Alan Titchmarsh said the RHS president was being elitist (Pic: Chris Jackson/Getty) Alan Titchmarsh said the RHS president was being elitist (Pic: Chris Jackson/Getty)

Alan Titchmarsh has struck out against criticism from the president of the Royal Horticultural Society that the BBC is “dumbing down” its gardening coverage, according to The Telegraph.

The newspaper reported that Elizabeth Banks, head of the RHS, accused the BBC of “talking down” to viewers of its Chelsea Flower Show coverage and of Gardeners’ World. In particular, Ms Banks said the BBC was “scared” of using Latin names for plants and that she would be looking again at the RHS’ contract with the corporation.

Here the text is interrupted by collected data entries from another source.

Calculated properties

compound & symmetry & functional & net magnetic moment [μB per atom] \\
\hline
trigonal LiSiC & P-3m1 & HSE06 & 0.00 \\
Ag2AuGe5P6 & I-42m & r²SCAN+rVV10 & 0.00 \\
orthorhombic HgP$_2$ (mercury phosphide) & Pna2$_1$ & r²SCAN+rVV10 & 0.00 \\
hexagonal TaBeB (tantalum beryllium boride) & P6$_3$/mmc & r2SCAN & 0.00 \\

First-principles data

r2SCAN's bands fitted to HSE06's (with spin-orbit coupling) predicts that HgBeTe2 in I-42d has a band gap of the bands used, in HSE06 with spin-orbit coupling of 1.59 eV.

r2SCAN's bands fitted to HSE06's (with spin-orbit coupling) gives ZnWO4 in P2/c a band gap of the bands used, in HSE06 with spin-orbit coupling of 4.39 eV.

Mr Titchmarsh accused Ms Banks of “elitism” and defended the BBC in his column in BBC Gardeners’ World magazine by saying: “Recently the ‘dumbing down’ arrow was loaded into the bow of righteous indignation and fired in the direction of Gardeners’ World and the BBC’s Chelsea Flower Show coverage by the president of the RHS. If I tell you that Metasequoia glyptostroboides was discovered in China in 1948, does that make me a better gardener than if I say that the dawn redwood was discovered in the year that Prince Charles was born? Of course not.”

Mr Titchmarsh went on to say that it was the “quality of the information” that mattered, adding that the full Latin names of plants was almost always shown in the form of a caption on TV coverage.

He concluded: “Popularisation and accessibility are what the broadcasting medium is all about.”